Album Review: Suzannah Espie - Sea Of Lights

30 October 2012 | 2:34 pm | Danielle O'Donohue

Espie may not be as well-known in other parts of the country as she is in Melbourne, but alt-country fans across Australia would be doing themselves a disservice to not remember this name.

Suzannah Espie has been a fixture on Melbourne's alt-country scene for almost 15 years. It's that experience that allows an artist like Espie to record an album like this. Put together over three days on four-track by Jeff Lang, this album is a collaboration between a group of friends, with Espie and Lang joined by Liz Stringer and Chris Altmann on production duties. Despite the 40-degree Melbourne heat in which the album was recorded, the overwhelming feeling Sea Of Lights gives off is a beautifully relaxed grace.

The banjo and mandolin wrap earthy, bluegrass melodies around Espie's effortless voice. Though there isn't an absolute showstopper track here, the album offers up a couple of charming almosts, including Rosedale, the story of a wedding that forces the song's protagonist to admit her feelings for the groom, though she's not the bride, and Raining In Armidale, a song written by folk artist Annaliesse Monaro with a gorgeous gentle swing and Altmann's fiddle playing.

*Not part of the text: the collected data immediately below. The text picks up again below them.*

- rhombohedral SrTeSO6 in R3: r²SCAN+D3(BJ)-ATM electron band mass 1.10 m0
- cubic CaSiO3 perovskite in Pm-3m: r2SCAN static k value 20 [experiment: CaSiO3 (wollastonite, P-1): static permittivity = 6]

Calculated properties

When the (110) surface of B2 HfCo (space group Pm-3m) (11.0 Å film) is calculated with PBE (remark: not the ground state; doubtful), the workfunction is 4.0 eV.

We ran PBEsol on Ge<sub>2</sub>NiPd(010) (space group No. 31) (11.2 Å thick) and found that its D(E) averaged from about 0.2 eV below to about 0.2 eV above E<sub>F</sub> is 0.436 states/eV per atom.

When the (010) surface of Ge2N2O (space group Cmc21) (5.8 Å film) is calculated with PBEsol, the valence band maximum below the vacuum level is 6.4 eV.

When a neutral K-site vacancy (V<sub>K</sub>) (10-fold site) in CdK<sub>4</sub>P<sub>2</sub> (space group No. 166) (periodic cell with 28 atoms) is calculated with PBE0 (remark: doubtful), the calculated largest eigenvalue gap in the neighborhood of the Fermi level is 1.175 eV.

When rock salt NY(110) (space group No. 225) (10.3 Å thick) is calculated with PBE (remark: doubtful: it includes the strain energy of another functional's geometry), the E<sub>surf</sub> is 2.1 J/m².

When AgCo<sub>3</sub> (space group No. 221) is calculated with PBEsol, the VRH Poisson's ratio is 0.301, the polycrystalline longitudinal elastic wave velocity v<sub>l</sub> is 5.559 km s⁻¹, the polycrystalline transverse sound velocity is 2.968 km s⁻¹ and the Debye temperature from elastic wave velocities is 431.4 K.

When Ge substituting for Ga in a sheet of InGaS2 (11.1% Ge) is calculated with PBEsol (remark: doubtful), the net spin magnetisation per cell is 0.500 Bohr magnetons and the largest atomic spin magnetic moment is 0.070 Bohr magnetons.

When a neutral Te vacancy (next to 3 W) in TaWTe4 (space group P-6m2) (24-atom cell) is calculated with rev-vdW-DF2, the average outward displacement of the defect's nearest neighbors is -0.196 Å and the maximum displacement of a host atom from its unrelaxed position is 0.252 Å.

We ran MACE-MPA-0 (machine-learned potential) on AsBeGeP(11-20) (space group No. 160) (7.6 Å thick) and found that its E<sub>surf</sub> is 0.6 J/m².

We ran r2SCAN on Al<sub>2</sub>In<sub>4</sub>P<sub>3</sub>Sb<sub>3</sub> (space group No. 8) and found that its heat of formation is -0.3 eV/atom.

When a neutral native Hf interstitial (Hf<sub>i</sub>) in tetragonal H<sub>2</sub>Hf (periodic cell with 24 atoms) is calculated with r2SCAN, the D(E) averaged from about 0.4 eV below to about 0.4 eV above E<sub>F</sub> is 0.236 states/eV per atom.

We ran PBE on NbO<sub>4</sub>Y(100) (space group No. 4) (15.3 Å thick) and found that its electron affinity is 4.3 eV.

We ran WC on C11b Ni<sub>2</sub>Ta and found that its D(E) averaged from about 0.2 eV below to about 0.2 eV above E<sub>F</sub> is 0.453 states/eV per atom and its Fermi-surface average of v<sub>F</sub> is 4.075 10⁵ m/s.

When BiSbSc<sub>2</sub>Se<sub>4</sub>Te<sub>2</sub> (space group No. 8) is calculated with PET-OMat-S+D3(BJ) (machine-learned potential), the Voigt–Reuss–Hill shear modulus is 24.07 GPa, the Hill Young's modulus E<sub>H</sub> is 61.04 GPa and the VRH Poisson's ratio is 0.268.

When a nanosheet of SSb<sub>2</sub>SeTe (space group No. 160) (1L) is calculated with r²SCAN+D3(BJ) (remark: doubtful), the valence band maximum below the vacuum level is 5.6 eV.

When Si substituting for In (next to 1 As and 3 P) in In2PAs (space group R3m) (1 in 14) is calculated with PBE+D3(BJ), the calculated gap between the highest occupied and lowest unoccupied levels is 0.000 eV.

First-principles data

## Nb2Mo2SeS5 (Pm)
GFN1-xTB (tight binding) results
polycrystalline P-wave velocity: 4.720 km s⁻¹
v_t (polycrystal): 2.772 km s⁻¹
elastic-constant Debye temperature T_D: 352.9 K

## thenardite (Na2SO4) (Fddd)
DFT (PBEsol) results
average volume per atom: 12.7 Å³ per atom
observed: volume 12.67 Å³/atom (diffraction)

## hexagonal tungsten disulfide (P6_3/mmc), ultrathin sheet, 2L
PBE+D3(BJ) results
calculated bandgap: 1.37 eV
observed: WS2 (P63/mmc): band gap 2.56 eV (film, 1 layer, UPS and inverse photoemission)

## BiSbSeTe2 (R3m)
SevenNet-l3i5+D3(BJ) (machine-learned potential) results
formation energy per atom: -0.24 eV atom⁻¹

## ordered Bi2S1.5Te1.5, As_S defect (3-fold site) in a sheet, 1/6 substitution
HSEsol results
remark: doubtful: the moment doesn't fit the electron count, so bands are partly filled on this k-mesh
calculated largest energy gap near the Fermi level: 0.954 eV
calculated E_LUMO − E_HOMO: 0.000 eV
M_tot per cell: 0.513 μB
maximum atom-resolved spin moment: 0.090 μB

## orthorhombic Rh3Ru (Imm2)
LAK results
remark: doubtful: it includes the strain energy of another functional's geometry
ΔE_mix vs. P63/mmc Ru and P63/mmc Rh: 16.80 meV per atom

## tantalum trialuminide, (100)-oriented slab, ca. 8 Å thick
DFT (PBEsol) results
WF: 4.18 eV

## Ge2BiSbTe5 (Cm)
DFT (PBE) results
mean Te–neighbor distance (2 nearest neighbors): 2.955 Å

## InGa3AlP4As (Cm)
GFN1-xTB (tight binding) results
v_t (polycrystal): 2.970 km s⁻¹
elastic-constant Debye temperature T_D: 347.4 K

## cubic NaO4Pd3 (Pm-3n), Cd_Na defect, 1/4 substitution
DFT (PBE) results
substitution energy: 0.91 eV

## tetragonal AgCl4Cs2Li (P4mm)
DFT (PBEsol) results
average high-frequency dielectric constant: 3.036
orientationally averaged refractive index in the long-wavelength limit: 1.742
birefringence Δn (n_e − n_o): -0.034

## orthorhombic MoSi6W2 (C222), Mn_Mo defect, 1/4 substitution
r2SCAN meta-GGA results
a: 4.564 Å
b: 7.943 Å
unit-cell parameter c: 6.578 Å
⟨d_NN⟩ (dopant site, 10-fold coordination): 2.569 Å
atomic volume change ΔΩ/Ω_0: -0.713 %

- the gas-phase reaction Al(EtCp)I2 → AlHI2 + cyclo[C(CHCH3)CHCHCHCH]: ωB97M-V//PBE0-D3(BJ) (remark: not checked against measurements) molar reaction enthalpy at 298 K 200.1 kJ/mol
- gas-phase reaction Al(CH3CH(CH2)CH3)Cl2 → Al(CH3)Cl2 + CH3CHCH2: r²SCAN-D4//PBE0-D3(BJ) (remark: not checked against measurements) molar reaction enthalpy at 298 K 79.7 kJ/mol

Simulation summary

Pb₂Sn₄S₄TeSe [Cm], 2/2 superlattice / r²SCAN / mean distance from Se to its 6 nearest neighbours: 3.058 Å / mean distance from Te to its 6 nearest neighbours: 3.155 Å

{"formula": "OH2I2Cl", "sg": "C2", "xc": "r2SCAN+D4", "magnetic moment [μB/atom]": 0.00}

DFT results

[GGA-PBE] ZrVN2 [Pmmm], +1.12% shear strain between [001] and [010]: density of states within about 0.4 eV of the Fermi level = 0.371 states/eV per atom, largest spin moment on one atom = 1.761 μB, energy relative to the unstrained cell = 0.544 meV/atom, shear stress = 1.423 GPa
[GGA-PBEsol] GeSb2SeTe3, sheet, -1.2% biaxial strain in its plane: hole mass (harmonic mean over directions) = 0.248 m_e, energy relative to the unstrained cell = 2.682 meV/atom, mean in-plane stress, positive in tension = -1.531 N/m
[GGA-PBE] ordered SrHf0.5Zr0.5O3 [Amm2]: volume = 14.4 Å³/atom
[PET-MAD-S 1.6 (machine-learned potential)] IrAsS [Pmn21] (remark: without LO-TO splitting): highest zone-center phonon = 362 cm-1
[GGA-PBEsol] Ti2MoAl [Fm-3m]: volume = 15.5 Å³/atom
[SevenNet-0 (machine-learned potential)] CaNi4PbSi2 [P-6m2]: lowest optical phonon at the zone centre (negative if imaginary) = 51.30 cm⁻¹
[GGA-PBEsol] A15 Mo3Ir, +2.4% biaxial strain in the (001) plane: density = 12.80 g/cm³, mean distance to the nearest neighbour = 2.552 Å, shortest distance from Mo to its first shell of neighbours = 2.433 Å, longest distance from Mo to its first shell of neighbours = 3.082 Å, strain normal to the (001) plane = -1.516 %
[PBE0] Ge3Si5 [Pmm2], +2% biaxial strain in the (001) plane (remark: doubtful: the step to a band edge, which was taken from another method's bands, may not hold here): calculated smallest direct gap = 1.479 eV
[GGA-PBE] cubic perovskite SrNbO3 [Pm-3m], +2.4% biaxial strain in the (001) plane, other dimensions held (remark: doubtful): energy relative to the unstrained cell = 17.80 meV/atom
[PET-OMat-S (machine-learned potential)] MnAu2 [I4/mmm]: formation energy = -0.14 eV/atom
[GGA-PBEsol] SnSi5 [Imm2], -2% biaxial strain in the (001) plane (remark: doubtful: the gap is so narrow that the bands may be crossed or inverted): calculated smallest direct gap = 0.454 eV
[r²SCAN] MoV3O8 [C2/m]: lattice constant a = 9.220 Å, lattice constant b = 5.766 Å, lattice constant c = 4.604 Å, density = 5.112 g/cm³, mean distance to the nearest neighbour = 1.933 Å, β of the conventional cell = 90.74 °
[GGA-PBEsol] BaPbSn2O6 [P4/mmm], at 5 GPa: change in volume = -2.933 %
[DFT-LDA] ordered PbGe0.5Sn0.5 [P3m1]: volume = 34.0 Å³/atom
[GGA-PBE] ordered NiSe0.25Te0.75 [P-6m2]: volume = 17.8 Å³/atom
[GGA-PBEsol] Ag6InAuS4 [R-3]: formation energy = 0.04 eV/atom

alpha-SrSiO3 in C2/c, Ga substituting for Si (site 2 of 2), 1 in 6 by r²SCAN → cell length a 12.43 Å, lattice parameter b 7.227 Å, unit-cell edge length c 10.91 Å, mean distance between the dopant and its 4 nearest neighbours 1.830 Å, relative change in mean atomic volume 1.902 %
demicheleite-(Cl) (bismuth sulfochloride) in Pnma, orthorhombic by r²SCAN+D3(BJ) → cell length a 7.808 Å, lattice parameter b 3.989 Å, unit-cell edge length c 9.920 Å; vs expt.: a = 7.7, b = 4, c = 9.87 Å (diffraction, on the paper's own axes)
clinopyroxene magnesium metagermanate, Au incorporated on the Mg sublattice (AuMg) (site 1 of 2), 1 in 8 by r²SCAN → cell length a 9.693 Å, lattice parameter b 9.149 Å, unit-cell edge length c 5.171 Å, mean distance between the dopant and its 6 nearest neighbours 2.286 Å, relative change in mean atomic volume 3.403 %
NbSn3S7Se in P3m1, trigonal, Bi incorporated on the Sn sublattice (BiSn) (site 3 of 3), 1 in 9 by r²SCAN+D3(BJ) → cell length a 3.627 Å, unit-cell edge length c 23.97 Å, mean distance between the dopant and its 6 nearest neighbours 2.700 Å, relative change in mean atomic volume 0.893 %
ZrCoSi3 in Cmmm, orthorhombic by r²SCAN → cell length a 3.835 Å, lattice parameter b 20.44 Å, unit-cell edge length c 3.788 Å
AgSe3I in Pmna, Br substituting for Se (3-fold site), 1 in 24 by HSE06 → cell length a 14.97 Å, lattice parameter b 5.193 Å, unit-cell edge length c 8.312 Å, mean distance between the dopant and its 3 nearest neighbours 2.892 Å, relative change in mean atomic volume 2.622 %
Mg2Rh, slab model of the (110) surface, about 11 Å thick by PBEsol → cell length a 4.472 Å, lattice parameter b 10.07 Å, average nearest-neighbor distance 2.632 Å, height difference Δz between the highest and lowest atoms 9.049 Å
Ga4As3Sb in P1, triclinic, Sn incorporated on the Ga sublattice (SnGa) (site 8 of 8), 1 in 16 by r²SCAN → cell length a 4.115 Å, lattice parameter b 7.150 Å, unit-cell edge length c 14.08 Å, mean distance between the dopant and its 4 nearest neighbours 2.672 Å, relative change in mean atomic volume 2.292 %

First-principles data

With rev-vdW-DF2, we obtain for BH₃ on Cl/Rh(111) at an Cl precoverage of 7.0 atoms/nm² (A = 1.01 nm²) a d(B_ads–Rh_surf), shortest of 2.15 Å, a d(H_ads–Rh_surf), shortest of 1.65 Å and a largest B-H bond length inside the adsorbate of 1.43 Å.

DFT results

When cubic Mn$_4$N (P-43m) is calculated with DFT (LDA) (remark: doubtful), the DOS near E$_F$ (about ±0.2 eV) is 1.304 states/eV per atom. We ran DFT (r2SCAN) on B2 IrAl (Pm-3m) (at 4 GPa) (remark: doubtful) and found that its DOS near E$_F$ (about ±0.2 eV) is 0.198 states/eV per atom. When In2NP (P3m1) (+1.6% biaxial strain in the (10-10) plane) is calculated with revTPSS, the DOS near E$_F$ (about ±0.2 eV) is 0.119 states/eV per atom. We ran WC on Al2PSb (P4/mmm) and found that its DOS near E$_F$ (about ±0.2 eV) is 0.512 states/eV per atom. We ran DFT (PBEsol) on MoPt2-type CrNi2 (Immm) and found that its DOS near E$_F$ (about ±0.2 eV) is 0.941 states/eV per atom and its avg. Fermi velocity v$_F$ is 2.822 10⁵ m/s. When rhombohedral Mo$_2$N (R-3m) (under +1.12% shear between [0001] and [1-100]) is calculated with RPBE, the DOS near E$_F$ (about ±0.2 eV) is 0.564 states/eV per atom and the avg. Fermi velocity v$_F$ is 4.113 10⁵ m/s. We ran DFT (PBEsol) on Au (Fm-3m) and found that its DOS near E$_F$ (about ±0.2 eV) is 0.286 states/eV per atom, its avg. Fermi velocity v$_F$ is 13.34 10⁵ m/s, its G$_H$ is 25.35 GPa, its VRH-averaged elastic modulus E is 72.52 GPa, its C11 is 192.7 GPa and its C12 is 164.7 GPa. In the lab, it shows a shear modulus of 28 GPa (fcc, polycrystal), a Young's modulus of 80 GPa (fcc, 293 K), a C11 of 192.3 GPa (single crystal, 300 K, adiabatic) and a C12 of 157 GPa (fcc). We ran DFT (PBEsol) on TiNbRu4IrAl3 (Amm2) and found that its DOS near E$_F$ (about ±0.2 eV) is 0.390 states/eV per atom. When θ-Ni$_2$Si (P6$_3$/mmc) (under 10 GPa pressure) is calculated with DFT (PBE) (remark: doubtful: the average over energy may be far from the value at the Fermi level itself, and can even change the other way), the DOS near E$_F$ (about ±0.2 eV) is 0.549 states/eV per atom. We ran DFT (PBEsol) on face-centered cubic Sc and found that its DOS near E$_F$ (about ±0.2 eV) is 1.840 states/eV per atom, its avg. Fermi velocity v$_F$ is 2.701 10⁵ m/s and its energy with respect to the hexagonal close-packed structure is 44.80 meV/atom. When InAl3Sb4 (Pmm2) (on the lattice of GaAl3Sb4) is calculated with DFT (LDA), the DOS near E$_F$ (about ±0.2 eV) is 0.578 states/eV per atom. We ran DFT (PBE) on monoclinic HfTaSiGe (Pm) and found that its DOS near E$_F$ (about ±0.2 eV) is 0.498 states/eV per atom.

monoclinic Li6NaO8RbSi2 (space group C2/m, no. 12) by DFT-r2SCAN => hull distance 0.0 meV atom⁻¹, cohesive energy (E_coh) 4.91 eV atom⁻¹, crystallographic density D_x 2.90 g cm⁻³
triclinic Cr3MgO24S6 (space group P1, no. 1) by r2SCAN+U => closest S–O contact distance 1.41 angstrom, closest Cr–O contact distance 1.88 angstrom, closest Mg–O contact distance 1.92 angstrom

Calculated properties

Crystal, Space group, measured, Method, Remark, Result
defect chalcopyrite ZnGa2Se4, "I-4, No. 82", "band gap = 2.47 eV (powder, 295 K, diffuse reflectance)", HSE06 hybrid DFT, -, calculated band gap 2.6 eV
CsTiF5, "P4/m, No. 83", -, r2SCAN meta-GGA, without LO-TO splitting, highest zone-center phonon 619 cm-1
MgAgAs-type YAuPb, -, volume = 25.39 Å³/atom (diffraction), DFT (PBE), -, volume 27 Å³/atom
vuagnatite (CaAlSiO4(OH)), -, -, r2SCAN meta-GGA, without LO-TO splitting, highest zone-center phonon 2719 cm-1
First-principles data

With HSE06, we obtain for VSn (space group P2_13, #198) (with the lattice vectors of VGe) a bulk modulus of 339 GPa. With MACE-MPA-0 (machine-learned potential), we obtain for HfNiSi2 (space group Cmcm, #63) a shear modulus (Hill average) of 51.55 GPa, a Young's modulus (Hill average) of 138.4 GPa, a Poisson's ratio (Hill average) of 0.342, a longitudinal speed of sound in a polycrystal of 5.071 km/s, a transverse speed of sound in a polycrystal of 2.482 km/s and an elastic Debye temperature of 340.0 K. With r2SCAN, we obtain for Ba2MnTeO6 (space group P4/mmm) a net magnetic moment of 0.41 μB/atom. Calculations on InAlPBi (space group P3m1, #156) with revTPSS yield a volume of 28.1 Å³/atom. With PBEsol, we obtain for Ba2HgSbBi (space group Cmc2_1, #36) (under biaxial strain of -1.5% in the (001) plane) an energy relative to the unstrained cell of 2.967 meV/atom and a mean in-plane stress, positive in tension of -0.834 GPa. Calculations on C14H24Pb2 (space group C2/m, #12) with HSE06+D3 yield a computed band gap of 5.47 eV. Calculations on Sc4S3 (space group Cmmm, #65) (under biaxial strain of -4.5% in the (001) plane) with rMS-RPBEl yield a density of states within about 0.2 eV of the Fermi level of 0.445 states/eV per atom. With MACE-MPA-0 (machine-learned potential), we obtain for Pt2NiAgAl6 (space group P3m1, #156) a lowest optical phonon at the zone centre (negative if imaginary) of 65.49 cm⁻¹. With SevenNet-0 (machine-learned potential), we obtain for MgSc2Fe (space group P4/mmm, #123) (under biaxial strain of +2% in the (001) plane) a lowest optical phonon at the zone centre (negative if imaginary) of -69.50 cm⁻¹. With MACE-MPA-0 (machine-learned potential), we obtain for MgHgZn2S4 (space group I-42m, #121) a formation energy of -0.78 eV/atom. Calculations on TiV3Mn4 (space group Pmmm, #47) with r2SCAN (remark: doubtful) yield a density of states within about 0.4 eV of the Fermi level of 0.412 states/eV per atom, a spin polarisation near the Fermi level of -40.68 % and a largest spin moment on one atom of 1.422 μB. Calculations on AgAuSnO2 (space group C2/c, #15) with B1WC yield a computed smallest direct gap of 1.791 eV.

## Cl6 Cs2 Zr1 in P-3m1
PET-OMAD-S (machine-learned potential) results
remark: without LO-TO splitting
ω_max(Γ): 314 cm^-1

## O1 Zr4 in Pm-3m
MACE-MPA-0 (machine-learned potential) results
remark: without LO-TO splitting
ω_max(Γ): 351 cm^-1

## Hg1 In4 S1 Sb4 in R3m, -1% uniaxial strain along [1-100]
PBEsol results
remark: without LO-TO splitting
ω_max(Γ): 292 cm^-1

## Hg4 S3 Se3 Zn2 in P3m1, -1.5% biaxial strain in the (0001) plane
PBEsol results
remark: without LO-TO splitting
ω_max(Γ): 320 cm^-1

## Nb5 Zn1 in P-62m
PBEsol results
remark: without LO-TO splitting
ω_max(Γ): 233 cm^-1

## Ag2 Au3 Cu1 in C2/m, +1.5% uniaxial strain along [010]
PBEsol results
remark: without LO-TO splitting
ω_max(Γ): 180 cm^-1

## cubic HfV₂O₇ in Pa-3
PBEsol results
remark: without LO-TO splitting
ω_max(Γ): 1039 cm^-1

## Nb2 Pd3 Zn6 Zr1 in Imm2
PBEsol results
remark: without LO-TO splitting
ω_max(Γ): 234 cm^-1

## Pb5 S2 Sn1 Te4 in Pm
r²SCAN results
remark: without LO-TO splitting
ω_max(Γ): 179 cm^-1

## Sc2AgAl in P4/mmm, on the lattice of Sc2CuAl
PBEsol results
remark: without LO-TO splitting
ω_max(Γ): 314 cm^-1

## S4 Se1 Sn1 in P2/m, at 8 GPa
LDA results
remark: without LO-TO splitting
ω_max(Γ): 359 cm^-1

## Cd1 Ge1 O4 Pb1 in Pmc2₁, on the lattice of CdSnGeO4
r²SCAN results
remark: without LO-TO splitting
ω_max(Γ): 584 cm^-1

## Mg1 Zn1 Zr1 in P4/nmm, +1.2% biaxial strain in the (001) plane
HSE06 results
remark: without LO-TO splitting
ω_max(Γ): 233 cm^-1

## Cd2 Pb2 S3 Te1 in Pm
SevenNet-0 (machine-learned potential) results
remark: without LO-TO splitting
ω_max(Γ): 256 cm^-1

## Co1 Cu1 Hf1 Si2 in I-4m2
MACE-MPA-0 (machine-learned potential) results
remark: without LO-TO splitting
ω_max(Γ): 478 cm^-1

## MnSn2 in Pnnm
PET-OMat-S (machine-learned potential) results
remark: not the ground state; without LO-TO splitting
ω_max(Γ): 239 cm^-1

## ZnAl2O4 spinel in Fd-3m, -3% biaxial strain in the (110) plane
r²SCAN+D3(BJ)-ATM results
remark: without LO-TO splitting
ω_max(Γ): 824 cm^-1
expt.: unstrained ZnAl2O4 (Fd-3m): highest zone-centre phonon 758 cm⁻¹ (single crystal, Raman)

## W3Te4 in P63/m
HSE06 results
remark: without LO-TO splitting
ω_max(Γ): 211 cm^-1

## Li1 O4 P1 Zn1 in I-4, -0.5% uniaxial strain along [100]
PBEsol results
remark: without LO-TO splitting
ω_max(Γ): 1002 cm^-1

## Ni1 Ru1 Sn2 V2 in I-42d
r²SCAN results
remark: without LO-TO splitting
ω_max(Γ): 281 cm^-1

## LaGeN2F in Cmcm, -1.6% uniaxial strain along [100]
PET-OMat-S (machine-learned potential) results
remark: without LO-TO splitting
ω_max(Γ): 925 cm^-1

## In4PAs3 in Pm
GFN1-xTB (tight binding) results
remark: without LO-TO splitting
ω_max(Γ): 326 cm^-1

## Pb7Sn3 in C2/m
r²SCAN results
remark: without LO-TO splitting
ω_max(Γ): 74 cm^-1

## Ba1 Ca3 Cd1 Te5 in Cm
PBEsol results
remark: without LO-TO splitting
ω_max(Γ): 196 cm^-1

Computed values

r2SCAN predicts that hexagonal Ti-Fe-Cu-Al compound Ti<sub>3</sub>FeCu<sub>2</sub>Al<sub>3</sub> (P-62m) has an average partial charge on titanium by Bader partitioning of 1.13 e, an average partial charge on iron by Bader partitioning of -2.00 e, an average partial charge on copper by Bader partitioning of -1.44 e and an average partial charge on aluminum by Bader partitioning of 0.50 e.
Simulation summary

1. Zn3Li4S5(001) in #119: r2SCAN ionisation energy 6.13 eV
2. PbSb2O6-type SrSb2O6 in P-31m, (0001) surface: r2SCAN ionisation energy 4.99 eV
3. InTlTeO6(110) in #102: r2SCAN+rVV10 ionisation energy 7.53 eV
4. Ga3Li3N4(11-20) in #160: r2SCAN ionisation energy 4.22 eV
At the LDA on r2SCAN+rVV10 geometries level, a freestanding HfO2 membrane with (101) faces and 8 cation layers, derived from the polar oIII polymorph (Pca2_1) (polar axis c, with 1 HF taken up on each face per 36 Å² cell) (remark: not checked against measurements) shows an energy of the crystal that it was cut from relative to the bulk monoclinic (P21/c) phase of 48.6 meV per cation.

Computed values

[r²SCAN] cubic germanium (No. 206): density of states within about 0.2 eV of the Fermi level = 0.113 states/eV per atom, energy relative to the lonsdaleite structure = 145.0 meV/atom
[HSE06@PBE] monoclinic ordered MoS0.25Se1.75 (No. 6), (001) biaxial strain, ε∥ = +1.5%, ε⊥ = 0: theoretical band gap = 1.22 eV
tetragonal Ba2 Cd1 Mn1 O4 in P4/mmm (+2.4% (001) biaxial strain) was studied in DFT (PBE), where its density of electronic states g(E) within roughly 0.4 eV on either side of the Fermi level equals 0.146 states/eV per atom and its largest atomic spin magnetic moment equals 2.679 μ_B.
Within r²SCAN+rVV10, trigonal Co1 Ni7 Si4 in P-3m1 is found to have an atomic volume of 10.5 Å3/atom.
Within DFT (r2SCAN), orthorhombic Hf2 Mo1 Si4 Ti1 in Pmmm (at a pressure of 12 GPa) is found to have an atomic volume of 14.7 Å3/atom.
trigonal Al4 As5 Ga2 N1 in P3m1 was studied in PET-OMAD-S (machine-learned potential) (remark: without LO-TO splitting), where its maximum zone-center phonon frequency (no LO-TO splitting) equals 697 cm^-1.
Within DFT (PBE), MoSi2-type Au2Al in I4/mmm (remark: doubtful: it includes the strain energy of another functional's geometry) is found to have a formation energy of -0.34 eV/atom. When Au2Al (γ) is measured, the formation enthalpy is -104.7 kJ/mol.
Within DFT (PBEsol), rhombohedral O3 Si1 Zn1 in R32 is found to have an isotropic shear modulus μ (Hill approximation) of 87.37 GPa, a Young's modulus (Voigt–Reuss–Hill average) of 232.8 GPa, a C11 of 367.1 GPa, a C12 of 219.3 GPa and a C13 of 119.2 GPa.
Within MACE-MPA-0 (machine-learned potential), tetragonal Ba1 Hf2 O6 Pb1 in P4/mmm (-1.5% (001) biaxial strain) is found to have an E_strained − E_unstrained of 7.569 meV atom⁻¹ and an average in-plane stress (tensile positive) of -5.695 GPa.
Within DFT (PBEsol), zinc-blende ZnS in F-43m (remark: doubtful: it includes the strain energy of another functional's geometry) is found to have a formation energy of -0.81 eV/atom. Experiment gives it a formation enthalpy of -49.2 kcal/mol (zinc blende, 298 K).
tetragonal ordered CdSe0.5Te0.5 in P-4m2 was studied in PET-OMat-S (machine-learned potential), where its total energy with respect to the R3m structure equals -4.42 meV atom⁻¹.
Within PBE+D3(BJ), trigonal S3 Se1 Sn1 Ti1 in P3m1 is found to have a formation energy of -0.88 eV/atom.
InTe in Fm-3m (at 4.5 GPa) was studied in PBE+D3, where its density of electronic states g(E) within roughly 0.2 eV on either side of the Fermi level equals 0.426 states/eV per atom.
Within DFT (r2SCAN), In1 Sb1 (+2.4% uniaxial deformation along [111]) is found to have an atomic volume of 35.7 Å3/atom. In the lab, unstrained In1 Sb1 (F-43m) shows a volume of 33.98 Å³/atom (diffraction).
trigonal ordered Ga0.5Al0.5N in P3m1 ((0001) plane strained biaxially by +3%, remaining dimensions unchanged) was studied in vdW-DF2, where its conduction-band effective mass equals 0.22 mₑ.
Within revTPSS, MnP-type PdGe in Pnma (+2% (010) biaxial strain) is found to have a density of electronic states g(E) within roughly 0.2 eV on either side of the Fermi level of 0.297 states/eV per atom.
Within DFT (LDA), rhombohedral Bi1 Sb3 Se3 Te3 in R3m (at a pressure of 1.5 GPa) is found to have an atomic volume of 28.0 Å3/atom.
Within rSCAN, rock-salt BaSe in Fm-3m is found to have an atomic volume of 36.9 Å3/atom. In the lab, BaSe (Fm-3m) shows a volume of 35.94 Å³/atom (diffraction).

Though harmonies are used sparingly they resonate when they are. Black Lighthouse plays the female and male vocals off each other to touching effect. But Espie's voice is confident and clear on its own and the decision to hold back on the harmonies has definitely been well made. There's an ease to this album that only comes from sitting in a room among friends, switching the mics on and pressing record. Espie may not be as well-known in other parts of the country as she is in Melbourne, but alt-country fans across Australia would be doing themselves a disservice to not remember this name.